THE GOVERNMENT Saturday defended Foreign Secretary Perfecto Yasay Jr. from stinging criticism he did not fight for the inclusion of an international tribunal’s ruling favoring the Philippines over China in the final document of a recently held Southeast Asian foreign ministers meeting in Laos.
Outgoing envoy to the United States Jose Cuisia and former Foreign Secretary Albert del Rosario had both expressed dismay at Yasay, who they said did not push his peers at the Association of Southeast Asian Nations (Asean) hard enough to include Manila’s position in their final joint communiqué.
But peace process adviser Jesus Dureza, a senior aide to President Duterte, said he believed the country’s position had not been weakened by the perceived diplomatic misstep, saying both Cuisia’s and Del Rosario’s observations were misplaced.
Dureza said their criticism of Yasay appeared to have been “knee-jerk” reactions, and that both seemed to have acted as “kibitzers.”
“I think it’s very unfair and I expected better from these two gentlemen that before they publicly criticized the incumbent secretary of foreign affairs of President Duterte, they could have done due diligence to find out what was the real position of the government,” Dureza told state-broadcaster Radyo ng Bayan.
He said both men were “seasoned diplomats” who should have at least sought an audience with Yasay before criticizing him.
Dureza said the diplomats knew very well that the regional bloc’s statements had to be approved unanimously by all member states. An objection from even just one member could prevent the issuance of a statement, he said, alluding to the 2012 Asean meeting in Cambodia where the group failed to issue a statement for the first time in its history.
Had Cuisia and Del Rosario closely studied the recent Asean statement, they would have seen that it “did not in any way weaken the legal foundation of our claim,” he said.
“On the contrary, the statement, from my assessment, was a resounding diplomatic triumph that enabled Asean to join our traditional partners or allies and the international [community] in urging China to uphold and give respect to the processes under the Unclos (United Nations Convention on Law of the Sea) in resolving the South China Sea or West Philippine Sea issue,” Dureza said.
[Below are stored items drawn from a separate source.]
Simulation summary

amorphous InGaZnO4 of low density (5.53 g/cm³), O atom (bonded to 2 In and 2 Ga; 2.74 Å from the defect) at an O vacancy holding one H (charge -1; as H on metal; the missing O was bonded to 3 In and 1 Ga; nearest metals Zn at 1.4 Å, In at 1.8 Å, In at 2.3 Å, Ga at 3.0 Å and Ga at 3.5 Å) | r2SCAN (remark: such values missed their lab check; a learned potential made the glass; metals trap two of the electrons, and in HSE06 such forms are almost never as stable as charge +1; includes a lasting rearrangement of the glass; the sign means little, as η is near 1) | ¹⁷O C_Q: -3.20 MHz | asymmetry parameter η of the electric field gradient tensor: 0.97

Within ωB97X-D3(BJ), gaseous RuEt(CO)2⁺ (singlet, cation of: dicarbonyl(ethyl)ruthenium) is found to have a net atomic charge of ruthenium in the Hirshfeld scheme of 0.56 e, a Hirshfeld fragment charge of C2H5 of 0.22 e and a net charge on each carbonyl ligand from Hirshfeld population analysis of 0.11 e.

The C_Si-V_Si complex in 4H-silicon carbide (P63mc) (4H polytype, charge -3, spin 1/2, on the hexagonal site of Si and the quasi-cubic site of Si, about Cs symmetry, nucleus: C with 1 C at 1.67 Å and 3 Si at 1.92 to 1.94 Å, 2.6 Å from the atom with the most spin, mean of 2 alike) was studied in PBEsol on HSE06 geometries, where its ¹³C Fermi contact term a equals 15.3 MHz, its axial component b of the carbon-13 hyperfine tensor (A∥ = a + 2b) equals 1.69 MHz and its spin-up minus spin-down electron count in the atom's Voronoi cell equals 0.014 electrons.

P_Ti in anatase titania (I41/amd) was studied in DD-RSH-CAM (remark: this method missed its lab check), where its most positive stable charge equals 1 e and its lower limit of the stable charge states equals 0.00 e.

Within RPBE, the Σ51 (551)[1-10] symmetric tilt grain boundary in fcc Cu (remark: the same calculation in r2SCAN missed its lab check) is found to have an EGB of 0.646 J/m^2.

The statement “implicitly” called for respect for the ruling, Dureza said, as he lashed out at Cuisia over the latter’s observation of the current secretary’s supposedly “glum demeanor” when he announced the Philippines had won its arbitral case.
‘I did my job’
“He was viewing all this from perception without going to see and finding out what is the real position of this present government in relation to China and in relation to the arbitral ruling of the United Nations,” he said.
For his part, Yasay maintained Saturday that he did his job and rallied Asean support for the Philippines’ case against China.
“The united statement and joint communiqué of Asean as worded did not in any way weaken the legal foundations of our claim and the award given to us by the arbitral tribunal,” Yasay in a text message to the Inquirer.
The chief diplomat said “the [Asean] statement was a resounding diplomatic triumph.”
He said the Asean document rallied support from the international community in urging China to uphold international law and respect the mechanisms under the Unclos to settle sea disputes.
The statement “has implicitly called for respect of the Ruling of the Arbitral Tribunal,” Yasay said.